__Complete the following__
#1 Check these statements against the email on homograph defense and say yes or no for each, quoting the words that decide it: (a) The reply says that Erik van der Poel's point is wrong. (b) Under IDNA, mixed case strings would go into the DNS as the punycode encoding of the lowercase-only form. (c) The reply says that something requires links to use base characters only.
#2 According to the email on homograph defense, how might the owner of coolhotjunk.xyz prefer to have that name appear in the DNS and references?

__Passage for review__
■ ■ ■

[Date Prev][Date Next][Thread Prev][Thread Next][Date Index][Thread Index]

Re: [idn] quick & dirty (but not too dirty) homograph defense




--On Monday, 21 February, 2005 16:13 -0800 Erik van der Poel
<erik@vanderpoel.org> wrote:

> John,
> 
> I'm probably missing something, but if the apps are not
> currently warning the user when characters from blocks that
> ought to be banned appear, then people and/or tools may be
> generating references (e.g. HTML documents) to those
> characters, without realizing that those characters are being
> mapped to some other base characters, which then work OK in
> the DNS lookup.

You are, of course, correct.  While warning others to think
about things from the user and content-generator side of things
rather than the registrar/registry side, I made a similar
mistake that probably leads to an incorrect conclusion.  My
assumption was that those who registered names and constructed
links would end up with the domain names in those links that
were equivalent of
ToUnicode(ToASCII(whatever-was-submitted-for-registration),
i.e., base characters only.  That would certainly be the result
of a number of the processes for obtaining those links that
crossed my mind.  But you are quite right, nothing requires it
and references could be constructed using non-base characters.
For languages with clear case distinctions, one would actually
predict that it would occur: just as the owner of
coolhotjunk.xyz might prefer to have it in the DNS and
references as CoolHotJunk.xyz, I'd expect funny mixed case
strings in IDNs which, under IDNA, would of course go into the
DNS as the punycode encoding of the lowercase-only form.

> Maybe it is unlikely that a lot of such references would come
> to exist, and it wouldn't be such a burden to the user of a
> new app to see the occasional error e.g. when they click on
> such a link.
> 
> But how do you determine how many HTML documents contain bad
> characters in their links, and how do you decide that that
> number is low enough to make such a change to the spec?
> 
> So I'm wondering if you would really be able to state that
> such a change "would largely impact what can be registered".
> How do you know that such a change does not also impact the
> users of new clients accessing existing documents?
> 
> Oh wait, I know! Just get Google to do a survey in their cache?

:-(

Mumble.  What a mess.
    john

■ ■ ■

__Given records__
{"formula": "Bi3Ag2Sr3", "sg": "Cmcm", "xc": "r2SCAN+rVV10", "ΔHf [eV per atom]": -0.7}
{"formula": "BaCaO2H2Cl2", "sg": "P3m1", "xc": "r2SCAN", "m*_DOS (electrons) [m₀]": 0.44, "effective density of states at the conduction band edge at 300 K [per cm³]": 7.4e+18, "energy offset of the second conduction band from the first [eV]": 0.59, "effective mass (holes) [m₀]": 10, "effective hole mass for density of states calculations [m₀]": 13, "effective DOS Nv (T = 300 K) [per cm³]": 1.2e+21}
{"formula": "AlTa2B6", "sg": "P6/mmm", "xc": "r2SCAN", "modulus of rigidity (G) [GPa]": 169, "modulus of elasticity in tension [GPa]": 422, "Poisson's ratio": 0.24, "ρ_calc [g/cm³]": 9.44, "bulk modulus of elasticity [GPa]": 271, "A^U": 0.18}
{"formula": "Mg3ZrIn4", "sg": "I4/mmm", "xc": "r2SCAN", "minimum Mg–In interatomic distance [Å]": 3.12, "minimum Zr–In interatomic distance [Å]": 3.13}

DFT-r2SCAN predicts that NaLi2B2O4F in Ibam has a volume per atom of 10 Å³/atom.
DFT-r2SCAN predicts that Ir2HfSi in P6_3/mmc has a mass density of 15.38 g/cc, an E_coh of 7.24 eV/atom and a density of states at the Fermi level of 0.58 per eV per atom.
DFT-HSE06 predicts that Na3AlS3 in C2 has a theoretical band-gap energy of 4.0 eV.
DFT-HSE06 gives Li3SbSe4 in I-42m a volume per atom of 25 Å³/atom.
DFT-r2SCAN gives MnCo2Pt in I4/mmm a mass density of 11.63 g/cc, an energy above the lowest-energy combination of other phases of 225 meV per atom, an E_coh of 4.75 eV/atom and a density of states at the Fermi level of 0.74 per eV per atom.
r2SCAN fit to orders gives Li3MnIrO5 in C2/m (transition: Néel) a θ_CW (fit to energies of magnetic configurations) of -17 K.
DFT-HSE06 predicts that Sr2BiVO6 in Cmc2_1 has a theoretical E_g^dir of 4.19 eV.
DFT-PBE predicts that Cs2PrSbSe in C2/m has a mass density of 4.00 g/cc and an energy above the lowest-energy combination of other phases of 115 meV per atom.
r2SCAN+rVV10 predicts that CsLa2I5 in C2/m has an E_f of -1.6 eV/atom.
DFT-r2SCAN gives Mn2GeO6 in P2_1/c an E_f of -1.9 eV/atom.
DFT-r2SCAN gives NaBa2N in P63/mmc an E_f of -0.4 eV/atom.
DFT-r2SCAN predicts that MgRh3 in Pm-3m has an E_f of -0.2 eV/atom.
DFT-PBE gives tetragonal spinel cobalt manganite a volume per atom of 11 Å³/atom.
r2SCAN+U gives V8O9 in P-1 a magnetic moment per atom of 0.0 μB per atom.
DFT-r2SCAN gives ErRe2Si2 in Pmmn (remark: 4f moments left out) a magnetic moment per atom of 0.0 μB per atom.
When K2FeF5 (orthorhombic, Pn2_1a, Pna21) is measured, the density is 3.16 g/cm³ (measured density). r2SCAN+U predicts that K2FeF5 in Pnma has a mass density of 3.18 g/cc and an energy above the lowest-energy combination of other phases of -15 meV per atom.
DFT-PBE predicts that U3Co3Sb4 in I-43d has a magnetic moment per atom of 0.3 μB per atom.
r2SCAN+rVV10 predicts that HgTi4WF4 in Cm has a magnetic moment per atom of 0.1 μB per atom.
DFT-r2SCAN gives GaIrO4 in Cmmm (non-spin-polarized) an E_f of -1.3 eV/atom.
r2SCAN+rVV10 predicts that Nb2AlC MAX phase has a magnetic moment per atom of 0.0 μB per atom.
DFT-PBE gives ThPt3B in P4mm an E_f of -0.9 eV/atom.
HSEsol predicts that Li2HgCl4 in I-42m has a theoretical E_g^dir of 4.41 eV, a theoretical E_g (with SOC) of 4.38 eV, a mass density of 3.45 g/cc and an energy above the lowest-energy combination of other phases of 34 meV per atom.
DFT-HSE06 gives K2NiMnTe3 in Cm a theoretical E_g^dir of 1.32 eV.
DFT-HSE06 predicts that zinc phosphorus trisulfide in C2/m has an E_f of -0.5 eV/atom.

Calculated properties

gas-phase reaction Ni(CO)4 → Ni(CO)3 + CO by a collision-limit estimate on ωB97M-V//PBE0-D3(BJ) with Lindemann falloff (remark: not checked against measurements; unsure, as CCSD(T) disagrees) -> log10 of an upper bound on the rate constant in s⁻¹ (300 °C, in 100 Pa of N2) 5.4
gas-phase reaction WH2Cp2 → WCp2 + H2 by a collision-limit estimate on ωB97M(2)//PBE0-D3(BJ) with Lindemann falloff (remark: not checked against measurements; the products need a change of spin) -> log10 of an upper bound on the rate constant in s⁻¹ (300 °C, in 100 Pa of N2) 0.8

■ ■ ■

__Answers for the exercise__
#1
(a) No: "You are, of course, correct."
(b) Yes: "under IDNA, would of course go into the DNS as the punycode encoding of the lowercase-only form"
(c) No: "nothing requires it and references could be constructed using non-base characters"

#2 As CoolHotJunk.xyz.